Irish literature
For a comparatively small country, Ireland has made a disproportionate contribution to world literature in all its branches. The works that are best known outside the country are in English, but Irish Gaelic also has the most significant body of written literature, both ancient and recent, in any Celtic language, in addition to a strong oral tradition of legends and poetry. See also the main article on modern literature in Irish.
This Irish language tradition has contributed to making Irish literature in English something quite distinctive from English literature in other countries. From the older tradition, Irish writers in English have inherited a sense of wonder in the face of nature, a narrative style that tends towards the deliberately exaggerated or absurd, a keen sense of the power of satire. In addition, the interplay between the two languages has resulted in an English dialect, Hiberno-English, that lends a distinctive syntax and music to the literature written in it.
Contents |
1 Irish Poetry
2 Irish Fiction
3 Irish Theatre
4 External links
5 See also
|
Irish Poetry
Irish poetry has a long and complex history. The Irish language has the oldest vernacular literature and poetry in that language represents a more or less unbroken tradition from the 6th century to the present day. However, since at least the 14th century, poetry in English has also been written in Ireland and by Irish writers abroad.
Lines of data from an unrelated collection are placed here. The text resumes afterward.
Computed values

Q: What does DFT (PBE) give for MgCdZn2O4 [P3m1] (remark: without LO-TO splitting)?
A: The highest zone-center phonon frequency is 579 cm⁻¹.

Q: What does DFT (PBE) give for AlMo2WN4 [Cm, No. 8] (remark: without LO-TO splitting)?
A: The highest zone-center phonon frequency is 767 cm⁻¹.

Q: What does SevenNet-0+D3(BJ) (machine-learned potential) give for Sn3Se4S2 [P-1, No. 2] (remark: without LO-TO splitting)?
A: The highest zone-center phonon frequency is 256 cm⁻¹.

Task: estimate the PET-OMat-S+D3(BJ) (machine-learned potential) result for InAlSe3 [R3c] (remark: without LO-TO splitting).
Answer: highest zone-center phonon frequency 292 cm⁻¹

Q: What does DFT (PBEsol) give for AgInSn [P3m1] (remark: without LO-TO splitting)?
A: The highest zone-center phonon frequency is 140 cm⁻¹.

Task: estimate the DFT (PBE) result for SnSi2Ge3 [I-4m2, No. 119] (remark: without LO-TO splitting).
Answer: highest zone-center phonon frequency 377 cm⁻¹

Task: estimate the DFT (PBE) result for TaReSi4 [C2/m] (remark: without LO-TO splitting).
Answer: highest zone-center phonon frequency 419 cm⁻¹

Q: What does MACE-MPA-0 (machine-learned potential) give for ordered In0.5Ga0.25Al0.25Sb [R3m, No. 160] (remark: without LO-TO splitting)?
A: The highest zone-center phonon frequency is 284 cm⁻¹.

Task: estimate the PET-OMat-S (machine-learned potential) result for CuCo4 [Immm, No. 71] (remark: without LO-TO splitting).
Answer: highest zone-center phonon frequency 257 cm⁻¹

Task: estimate the MEAM (force field) result for PdFe [P63/mmc, No. 194] (remark: without LO-TO splitting).
Answer: highest zone-center phonon frequency 285 cm⁻¹

Task: estimate the SevenNet-l3i5 (machine-learned potential) result for GaRu3 [P63/mmc, No. 194] (remark: without LO-TO splitting).
Answer: highest zone-center phonon frequency 223 cm⁻¹

Task: estimate the DFT (LDA) result for CaFe2PAs [I4mm] (remark: without LO-TO splitting).
Answer: highest zone-center phonon frequency 433 cm⁻¹

Q: What does PET-OMat-S (machine-learned potential) give for Al3AuCo [P3m1, No. 156] (remark: without LO-TO splitting)?
A: The highest zone-center phonon frequency is 352 cm⁻¹.

Task: estimate the SevenNet-l3i5 (machine-learned potential) result for TiNbC [P3m1] (remark: without LO-TO splitting).
Answer: highest zone-center phonon frequency 577 cm⁻¹

Task: estimate the PET-MAD-S 1.6+D3(BJ) (machine-learned potential) result for ordered In0.8Ga0.2As [Imm2, No. 44] (remark: without LO-TO splitting).
Answer: highest zone-center phonon frequency 245 cm⁻¹
Measurements on In0.8Ga0.2As (alloy, F-43m) find a highest zone-centre phonon of 250 cm⁻¹ (far-infrared reflectivity).

Q: What does PET-OMAD-S (machine-learned potential) give for WNbGe2Si2 [Cm, No. 8] (remark: without LO-TO splitting)?
A: The highest zone-center phonon frequency is 333 cm⁻¹.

During the late middle ages, the breakdown of the old Gaelic order that had supported the old professional bards broke down, and Irish language poetry started to become marginalised and by the 19th century had entered the realms of folk art.
The 18th century witnessed both a late flowering of bardic poetry and song and the first major Irish poets in English, Jonathan Swift and Oliver Goldsmith.
In the 19th century, Irish poets writing in English set out to reinvent the Gaelic tradition in the new language, frequently translating bardic and other early Irish poets and retelling stories from Celtic mythology in Victorian verse. This trend resulted in the early work of W. B. Yeats.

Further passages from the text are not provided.